There’s the auto-generated schemas for our PG Tables. PG makes this easy as each column provides a type and the data structure is inherently flat.
Here’s the inferred schema for the Greetings Table: http://localhost:8081/subjects/postgres.sourced.greetings-value/versions/latest
{
"type":"record",
"name":"greetings",
"fields":[
{
"name":"id",
"type":"int"
},
{
"name":"language",
"type":"string"
},
{
"name":"content",
"type":"string"
},
{
"name":"create_date",
"type":{
"type":"long",
"connect.version":1,
"connect.name":"org.apache.kafka.connect.data.Timestamp",
"logicalType":"timestamp-millis"
}
}
],
"connect.name":"greetings"
}
There’s also a connect.name
field that seems to have been added automatically as metadata which is interesting.

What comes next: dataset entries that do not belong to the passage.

First-principles data

We ran HSE06 on a neutral Ni vacancy in Ni2B (Fm-3m) (24-atom cell, B-rich) (remark: doubtful: it includes the strain energy of another functional's geometry) and found that its defect formation energy is 1.4 eV.
We ran TM on Sc2BiSbO8(010) (Cmmm, no. 65) (10.4 Å thick film) and found that its calculated smallest direct gap is 0.740 eV.
When the V_Mo^0 defect (next to 6 N) in Ta2Mo2CN3 (P3m1, no. 156) (32-atom cell, chemical potentials of the pure elements) is calculated with r2SCAN, the defect formation energy is 1.4 eV.
We ran optPBE-vdW on the V_Sc^0 defect in MgYSc2Cu4 (R-3m, no. 166) (32-atom cell, chemical potentials of the pure elements) (remark: doubtful: it includes the strain energy of another functional's geometry) and found that its defect formation energy is 1.7 eV.
When Ra2SrPtO6(110) (Fm-3m, no. 225) (9.1 Å thick film) is calculated with PBEsol, the work function is 4.6 eV.
We ran HSE06 on Sc2Ru3In(100) (Cmmm, no. 65) (8.8 Å thick film) and found that its density of states within about 0.2 eV of the Fermi level is 0.507 states/eV per atom.
We ran HSE06 on MnTiF6(001) (Fm-3m, no. 225) (7.9 Å thick film) and found that its ionization potential is 8.8 eV.
When the V_Ti^0 defect (site 1 of 2) in Zr2Ti2CrN5 (R3m, no. 160) (40-atom host supercell) is calculated with r2SCAN, the density of states within about 0.4 eV of the Fermi level is 0.294 states/eV per atom, the spin polarisation near the Fermi level is -5.45 %, the net spin moment of the cell is 10.44 μB and the largest spin moment on one atom is 2.496 μB.
When the B_i^0 defect in YPd2Sb (P6_3/mmc, no. 194) (32-atom cell, chemical potentials of the pure elements) is calculated with r2SCAN+SOC (remark: doubtful), the defect formation energy is 1.6 eV.
We ran r2SCAN on WMn2Si(110) (Fm-3m, no. 225) (10.1 Å thick film) (remark: doubtful: it includes the strain energy of another functional's geometry) and found that its surface energy is 2.6 J/m².
When the In_Sr^0 defect in Sr2Pt4Zn3In (P-4m2, no. 115) (30-atom cell, chemical potentials of the pure elements) is calculated with MACE-MPA-0 (machine-learned potential), the defect formation energy is 2.1 eV.
When Sr6Au9Ag3Al11Cd (P2) is calculated with HSE06, the density of states within about 0.4 eV of the Fermi level is 0.399 states/eV per atom.
When LaYO3 (R-3, no. 148) is calculated with PBEsol, the volume is 16 Å³ per atom.
When WCr(001) (Imma, no. 74) (17.0 Å thick film) is calculated with BLYP, the work function is 4.1 eV.
We ran optB88-vdW on ScAuAg(100) (P4/nmm, no. 129) (3.5 Å thick film) (remark: doubtful: it includes the strain energy of another functional's geometry) and found that its surface energy is 1.5 J/m².
We ran PBEsol on Ti2Bi(100) (I4/mmm, no. 139) (4.1 Å thick film) and found that its calculated band gap is 0.0 eV.
We ran r2SCAN+D3(BJ) on PbMnBr4 (P2/m, no. 10) and found that its net moment is 0.8 μB per atom.
We ran SCAN+rVV10 on ZrSiO4 (I41/amd) and found that its energy of formation is -3.6 eV per atom. When it is measured, the formation enthalpy is -2033.4 kJ/mol (zircon, 298 K).
We ran r2SCAN on the Sn_Zn defect (site 1 of 3) in Ca2Zn4InGa3 (C222, no. 21) (1 out of 12) and found that its lattice constant a is 5.985 Å, its lattice constant b is 6.005 Å, its lattice constant c is 11.15 Å, its mean distance from the doped site to its 4 nearest neighbours is 2.717 Å and its change in volume per atom is 1.860 %.
When the V_Se^0 defect (site 2 of 7) in In7GaSe7S (Pm, no. 6) (32-atom cell, chemical potentials of the pure elements) is calculated with rVV10, the defect formation energy is 2.1 eV.
When La2Ni3Si2 (C2/m, no. 12) is calculated with r2SCAN+rVV10, the density of states within about 0.2 eV of the Fermi level is 0.683 states/eV per atom.
We ran PBEsol on AgAl2In3Se8 (P-4, no. 81) and found that its mean electron mass is 0.12 electron masses.
When the V_Li^0 defect (4-fold site) in K2Li3I5 (C2/m, no. 12) (30-atom host supercell) is calculated with r2SCAN, the calculated widest gap near the Fermi level is 4.653 eV and the calculated gap between filled and empty levels is 0.000 eV.
We ran HSE06 on a (010) thin film of MgIn3Sn2 (~14 Å thick, indexed on the ordered crystal's axes, outermost Sn replaced by Ga) (remark: doubtful) and found that its density of states within about 0.2 eV of the Fermi level is 0.428 states/eV per atom.
When Zr substituting for Hf in Hf2PdCu (P4/mmm) (1 in 16) is calculated with r2SCAN, the lattice constant a is 3.271 Å, the lattice constant c is 6.503 Å, the mean distance from the doped site to its 14 nearest neighbours is 3.048 Å and the change in volume per atom is 0.213 %.
We ran HSE06 on Pb substituting for Sn in Cu2HgSnS4 (I-42m) (1 in 4) and found that its calculated widest gap near the Fermi level is 0.382 eV and its calculated gap between filled and empty levels is 0.382 eV. Measurements on undoped Cu2HgSnS4 (I-42m) find a band gap of 0.83 eV (powder, UV/Vis/NIR diffuse reflectance).
When Ga2SnTe(110) (I-42d, no. 122) (8.7 Å thick film) is calculated with r2SCAN, the calculated band gap is 0.6 eV.
When Sc3Ru2Ir (P-3m1, no. 164) is calculated with PET-OMat-S (machine-learned potential), the bulk modulus is 150 GPa.
When a neutral Ge vacancy (site 3 of 4) in Hf5Ti5Ge6 (Amm2) (32-atom cell) is calculated with r2SCAN, the density of states within about 0.4 eV of the Fermi level is 0.667 states/eV per atom.
When Ba2CaB2S6 (C2/m, no. 12) is calculated with PBEsol, the lowest optical phonon at the zone centre (negative if imaginary) is 54.69 cm⁻¹.
We ran MACE-MPA-0 (machine-learned potential) on HfZr2C3(10-10) (P-3m1, no. 164) (5.7 Å thick film) and found that its surface energy is 3.4 J/m².
We ran HISS on Ge substituting for Ta in Ta2Co (I4/mcm) (1 in 16) and found that its density of states within about 0.4 eV of the Fermi level is 0.568 states/eV per atom.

Ok, so now our data is in Kafka and conforms to a schema. Let’s set up a sink.
Sink
We’ll use the basic Apache FileStreamSinkConnector
config for a local File Connector:
POST
localhost:8083/connectors
{
"name":"greetings.sink",
"config":{
"connector.class":"org.apache.kafka.connect.file.FileStreamSinkConnector",
"tasks.max":"1",
"topics":"postgres.sourced.greetings",
"file":"/tmp/data/data.txt"
}
}
In your terminal:
tail -f data/data.txt
There we should see our 4 records which have completed their journey from PG to a local Sink.
–
Let’s watch it in real time. In one terminal pane, tail -f data/data.txt
In another,
docker exec -it postgres psql -U postgres
\connect scrabble_helper
insert into greetings (language, content) values ('Czech', 'Ahoj');
Records are now showing up in the file moments after being added to Postgres.
A basic but real-time data pipeline!
–
Note that delete from greetings where id=3;
does not show up in the topic and therefore the sink. so we are not streaming updates from the database, merely appends. I may explore another type of mode
for this Kafka Connect JDBC connector at a later time which may allow for streaming updates.